With Halloween close approaching, it’s time to put up the spectacularly spooky decorations, finish carving the pumpkins, and pick out a costume. This especially applies to households with little ones that will get ready to spend the eve of October 31st darting about from door to door filling their bags to the brim with sugar-filled candy.
Although this holiday is enjoyable for the old and young alike, it is also one of the most environmentally detriment holidays of the year. This stems from all of the trash that accumulates from candy wrappers, the chemicals in that candy, and especially the store-bought costumes made of materials like plastic. It’s so simple to make a few creative changes that keep the fun without harming the planet as much, and some of them have been included in this article.
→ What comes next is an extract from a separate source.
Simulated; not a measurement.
{"kind": "a ferroelectric domain wall in a random alloy", "material": "Al₀.₉₂₆Ca₀.₀₃₇Si₀.₀₃₇N", "phase": "wurtzite (P6₃mc), whose non-polar parent has flat hexagonal layers. That phase is assumed, and needn't be the stable one, nor switch in practice", "condition": "on its own relaxed lattice", "wall": "180° wall on (10-10), the zigzag inversion boundary IDB*", "method": "Plane-wave PAW DFT at 0 K, with no applied field and no zero-point energy, in the DFT code, whose builds are named with the runs below. The main method is r²SCAN+rVV10, on whose forces the structures were relaxed. The periodic cell has 216 sites and two walls, and is 24 Å long. It holds one random arrangement (number 1), with the guests spread evenly over the planes, and its lattice is the single domain's, relaxed in the host's shape. The wall's energy is the mean of four walls, from two cells in which the domains have changed places, so that the alloy's local preference for either domain cancels. One wall was then put at four places, 2.7 Å apart, which climbing elastic bands join, with the wall held flat, so that all the rows of atoms in one plane reverse together. A wall that moves row by row meets lower barriers. The learned potential PET-MAD proposed starts and steps. It relaxed 6 shaken copies of each single domain, 11 of each place of the wall and several starting paths for each band, and DFT tried the lowest. A copy of a single domain in which a row had reversed wasn't counted, though in a rich alloy one can be lower. The values in r²SCAN, PBEsol, LDA and HSE06 are single points on the main method's structures, stretched as each one's lattice of the pure host is, which tend to agree better than separate relaxations would. The DFT code's energies are on a shifted 2×2×1 k-mesh, at a cutoff of 540 eV (510 in HSE06). Its search for lower electronic states was on for each of those points, which were closed shells, without spin.", "numerical_checks": "One arrangement in a small cell is only a sample. Along one series of AlScN the wall's energy strayed from a smooth trend by up to about 20%. Barriers hold only for the cell that is named, since in AlN eight lone defects' effects on one changed by 100% of their mean size, on average, in a cell of twice the area.", "series": ["The 180° wall on (10-10), the zigzag inversion boundary IDB*, in AlN alloyed with Ca and Si in the ratio 1:1, in arrangement 1, changing the share of its Al that is replaced", "The 180° wall on (10-10), the zigzag inversion boundary IDB*, in AlN with about 8% of its Al replaced, in arrangement 1, changing the guests"], "lab_check": "No measured barrier or binding energy was found, nor any directly measured wall energy, so those are unchecked. The main method met five of six marks on walls' structure and gap, which were set beforehand. At GaN's (10-10) wall one domain's Ga layers lie 7.5 pm along c from the other's N layers, against a measured 8 ± 1 (7% less), and the wall expands by 4.7 pm, against 0 ± 4, which is the miss (1.7% of the planes' spacing; Labat et al., doi:10.1021/acsnano.5b03857). That plane is lower than (11-20), as is seen. The gap there is unchanged within 0.4%, where luminescence suggests a fall of 0.55% (arXiv:1607.04036). That met its mark only barely, so small changes of a gap shouldn't be trusted. In GaN with 31% Sc, the steps between facing columns are 2% larger for the metals, and 15% smaller for N, than those imaged in a film that its authors modelled at that share (arXiv:2312.08645).", "wall_energy_mJ_per_m2": {"r²SCAN+rVV10": 233, "r²SCAN": 221, "PBEsol": 228, "LDA": 240, "HSE06": 224}, "mean_barrier_of_the_three_steps_in_both_directions_mJ_per_m2": {"r²SCAN+rVV10": 541, "r²SCAN": 541, "PBEsol": 496, "LDA": 520, "HSE06": 538}, "agreement": "The methods agree on the sign of the wall's energy, and span 8% of the largest value. The methods agree on the sign of the mean barrier to one step of the wall, and span 8% of the largest value.", "frame": "The wall lies in the xy plane, with the domain A above it and B below, and a step moves it upwards, so that B grows. From the non-polar parent, A's cations are shifted against its anions towards +x, and B's towards −x, and at a 90° wall both towards +z as well. A row is a line of atoms along x.", "steps": [{"band": 1, "cations_in_the_rows_that_reverse": {"Al": 12}, "barrier_upwards_and_downwards_eV": {"r²SCAN+rVV10": [2.879, 3.099], "r²SCAN": [2.88, 3.097], "PBEsol": [2.666, 2.862], "LDA": [2.766, 2.968], "HSE06": [2.852, 3.064]}}, {"band": 2, "cations_in_the_rows_that_reverse": {"Al": 11, "Si": 1}, "barrier_upwards_and_downwards_eV": {"r²SCAN+rVV10": [3.514, 3.195], "r²SCAN": [3.51, 3.198], "PBEsol": [3.237, 2.945], "LDA": [3.349, 3.048], "HSE06": [3.483, 3.171]}}, {"band": 3, "cations_in_the_rows_that_reverse": {"Al": 11, "Ca": 1}, "barrier_upwards_and_downwards_eV": {"r²SCAN+rVV10": [2.891, 3.379], "r²SCAN": [2.916, 3.392], "PBEsol": [2.643, 3.102], "LDA": [2.7, 3.176], "HSE06": [2.883, 3.36]}}], "in_r²SCAN+rVV10": {"lattice_Å": {"a": 3.123, "c": 4.99}, "shift_between_the_domains_as_a_share_of_the_pure_host's": 0.999, "wall's_area_in_the_cell_Å2": 93.5, "pure_host's_wall_energy_mJ_per_m2": 257, "bonds_and_charges": {"about": "An ion's neighbours are the counter-ions within 1.27 times the mean of its three shortest bonds.", "in_a_single_domain": {"Al": {"ions_by_number_of_neighbours": {"4": 100}, "shortest_mean_longest_bond_Å": [1.814, 1.894, 1.982], "least_and_most_Bader_charge": [2.49, 2.5]}, "N": {"least_and_most_Bader_charge": [-2.51, -2.4]}, "Ca": {"ions_by_number_of_neighbours": {"4": 4}, "shortest_mean_longest_bond_Å": [2.179, 2.208, 2.247], "least_and_most_Bader_charge": [1.41, 1.42]}, "Si": {"ions_by_number_of_neighbours": {"4": 4}, "shortest_mean_longest_bond_Å": [1.724, 1.78, 1.81], "least_and_most_Bader_charge": [3.14, 3.15]}}, "within_2.9_Å_of_the_walls": {"Al": {"ions_by_number_of_neighbours": {"4": 45}, "shortest_mean_longest_bond_Å": [1.811, 1.889, 2.033], "least_and_most_Bader_charge": [2.49, 2.51]}, "N": {"least_and_most_Bader_charge": [-2.51, -2.4]}, "Ca": {"ions_by_number_of_neighbours": {"4": 1}, "shortest_mean_longest_bond_Å": [2.174, 2.221, 2.339], "least_and_most_Bader_charge": [1.41, 1.41]}, "Si": {"ions_by_number_of_neighbours": {"4": 2}, "shortest_mean_longest_bond_Å": [1.764, 1.774, 1.789], "least_and_most_Bader_charge": [3.15, 3.16]}}}}, "gap_on_the_k-mesh,_which_misses_Γ,_in_a_single_domain_and_with_the_walls_eV": {"r²SCAN+rVV10": [4.71, 4.62], "HSE06": [5.53, 5.45]}, "structure_in_r²SCAN+rVV10": {"about": "The atoms within 2.9 Å of the plane where the domains were joined, in Å.", "cell": [[9.979, 0.0, 0.0], [0.0, 9.369, 0.0], [0.038, 1.58, 24.4]], "atoms": ["Al -0.364 6.238 -1.771", "N 2.729 6.244 -1.789", "Al -0.362 -0.001 -1.774", "N 2.733 0.009 -1.838", "Al -0.367 3.119 -1.786", "N 2.736 3.104 -1.812", "Al 4.641 6.195 -1.768", "N 7.741 6.243 -1.774", "Al 4.645 0.037 -1.790", "N 7.744 -0.004 -1.786", "Al 4.636 3.119 -1.804", "N 7.718 3.114 -1.842", "Al 2.168 7.823 -0.954", "N 0.257 7.805 -0.917", "Al 2.159 1.547 -0.950", "N 0.248 1.564 -0.914", "Al 2.150 4.672 -0.942", "N 0.231 4.672 -0.925", "Al 7.125 7.805 -0.948", "N 5.195 7.809 -0.940", "Al 7.112 1.566 -0.973", "N 5.186 1.581 -0.895", "Al 7.118 4.667 -0.963", "N 5.194 4.646 -0.882", "Al 0.304 7.817 0.956", "N 2.276 7.905 0.994", "Al 0.302 1.550 0.954", "N 2.274 1.471 0.988", "Al 0.315 4.674 0.950", "N 2.244 4.666 0.948", "Al 5.307 7.790 0.935", "N 7.224 7.809 0.949", "Al 5.330 1.580 0.949", "N 7.244 1.580 0.894", "Al 5.339 4.663 0.971", "N 7.264 4.644 0.902", "Si 2.851 9.376 1.793", "N -0.272 9.370 1.817", "Al 2.845 3.118 1.832", "N -0.253 3.107 1.821", "Al 2.845 6.232 1.804", "N -0.243 6.248 1.813", "Al 7.807 9.403 1.770", "N 4.615 9.374 1.778", "Al 7.822 3.111 1.814", "N 4.731 3.103 1.841", "Al 7.814 6.202 1.777", "N 4.708 6.241 1.780"]}, "run_times": ["r²SCAN+rVV10 relaxation of the unit cell, with starts or steps proposed by the learned potential PET-MAD, and its Berry phases (4 atoms): 26 s on 8 vCPUs (AMD EPYC).", "r²SCAN+rVV10 relaxations and elastic bands of a clean wall in the DFT code, with starts or steps proposed by the learned potential PET-MAD (36 atoms): 259 s on 8 vCPUs (AMD EPYC).", "r²SCAN+rVV10 single points, with a search for lower electronic states (36 atoms): 39 s on 8 vCPUs (AMD EPYC).", "r²SCAN+rVV10 relaxations of the alloy's two single domains, in the DFT code, with starts or steps proposed by the learned potential PET-MAD (216 atoms): 453 s on 16 vCPUs (AMD EPYC 9755).", "r²SCAN+rVV10 relaxations of the alloy with the wall at one place, in the DFT code, with starts or steps proposed by the learned potential PET-MAD, 5 runs (216 atoms): 138 to 262 s each on 16 vCPUs (AMD EPYC, Intel Xeon).", "r²SCAN+rVV10 elastic bands of one step of the wall, in the DFT code, with starts or steps proposed by the learned potential PET-MAD, 3 runs (216 atoms): 970 to 1,848 s each on 16 vCPUs (AMD EPYC).", "r²SCAN+rVV10 single points, with a search for lower electronic states (216 atoms): 483 s on 16 vCPUs (Intel Xeon).", "r²SCAN relaxation of the unit cell, with starts or steps proposed by the learned potential PET-MAD, and its Berry phases (4 atoms): 22 s on 8 vCPUs (AMD EPYC).", "r²SCAN single points, with a search for lower electronic states (216 atoms): 387 s on 16 vCPUs (Intel Xeon).", "PBEsol relaxation of the unit cell, with starts or steps proposed by the learned potential PET-MAD, and its Berry phases (4 atoms): 20 s on 8 vCPUs (AMD EPYC).", "PBEsol single points, with a search for lower electronic states (216 atoms): 259 s on 16 vCPUs (Intel Xeon).", "LDA relaxation of the unit cell, with starts or steps proposed by the learned potential PET-MAD, and its Berry phases (4 atoms): 17 s on 8 vCPUs (AMD EPYC).", "LDA single points, with a search for lower electronic states (216 atoms): 315 s on 16 vCPUs (AMD EPYC).", "HSE06 relaxation of the unit cell, with starts or steps proposed by the learned potential PET-MAD (4 atoms): 19 s on 8 vCPUs (AMD EPYC).", "HSE06 single points, with a search for lower electronic states (216 atoms): 4,824 s on 16 vCPUs (AMD EPYC)."]}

Instead of buying decorations at a store, why not use items around the house and get the kids involved? This isn’t just a fun experience for the family, but it recycles items. Use egg cartons to make bats. Make a spooky scarecrow (or a nice, friendly one) with old clothes, a hat, and a pumpkin for the head. Create a spider using simple construction paper, a toilet tissue roll for the body, and paint. Use the paint to make a hand print, which is what the legs of the spider will be. Be creative!
If you’re not a craft-minded person, decorate with natural things like pumpkins, gourds, bales of hay, and corn stalks. This look is not only better for the environment, but it is appropriate for the entire fall season, so it can be kept up through November too. Then, these items can be used later on for other purposes, like composting.
Candy! This is what so many little kids look forward to every year during this holiday. The problem is, most of the candy that is consumed is not only full of processed sugar, white flour, and chemicals, but it also comes with a lot of trash. Try to find an alternative by going to a local health store and picking up a bundle of organic lollipops or chocolate. Some of this candy is packaged with more paper than plastic, which is also ideal.
If this isn’t an option, make something to hand out to the kids like homemade cookies or serve apple cider to the neighborhood. Obviously some people will be hesitant to give their kids candy that isn’t individually wrapped, but if you are friendly with your neighbors or even if you’re not, you could explain to them that you are trying to do something that is healthier. Also, something like fruit, especially packs of sweet raisins, or granola bars are healthy alternatives that still have a sweet taste without all of the sugar.
Trick-or-Treating is one of the main parts of Halloween. Many kids carry around plastic buckets shaped like pumpkins or witches, or simply use plastic bags. Instead of using a plastic container, get a tote bag that can be used for years to come. It’s not only better for the environment but also will be easier to carry and there is no way for the bag to rip. There is also a lesser chance of a spill because of the design. Many tote bags come in cute designs that won’t go out of style for the next year. Other options are a reusable shopping bag, or something that has been used previously and is still in good condition.
For lighting, many people use flashlights that use up a lot of battery life. Instead of getting a traditional flashlight, use something that will save energy. Lights outside can be LEDs or the lights in pumpkins can be candles made out of natural materials like beeswax or soy.
Many people choose to go outside of their neighborhoods for Halloween festivities. This can include a lot of driving, especially if they are trick-or-treating in a neighborhood where the houses aren’t close together. Find a well-lit area where the kids and adults can walk together from house to house. If people are spread out all over the city, agree to come together at one person’s house and have a Halloween party. Have activities to do together even if it’s just watching a Halloween movie and enjoying each others company. What’s more fun than that?
Store-bought costumes are often made out of plastic or similar materials and are often really uncomfortable. Get out some scissors and make your own costume! This isn’t only better for the environment but it can also be really fun! You don’t have to be a plain old ghost just because you made your costume! Dress it up by being a scarecrow or a hippy by combining old clothes and adding some makeup. Use your own ideas and the items around you. You are sure to come up with something magnificent!
Overall, according to the U.S. Census Bureau, an estimated 36 million children went trick-or-treating for Halloween in 2009. That can accumulate to billions of pounds of trash, wasted food, and materials from costumes. Don’t contribute to the numbers by doing your part to help the environment this Halloween, and don’t forget to be creative!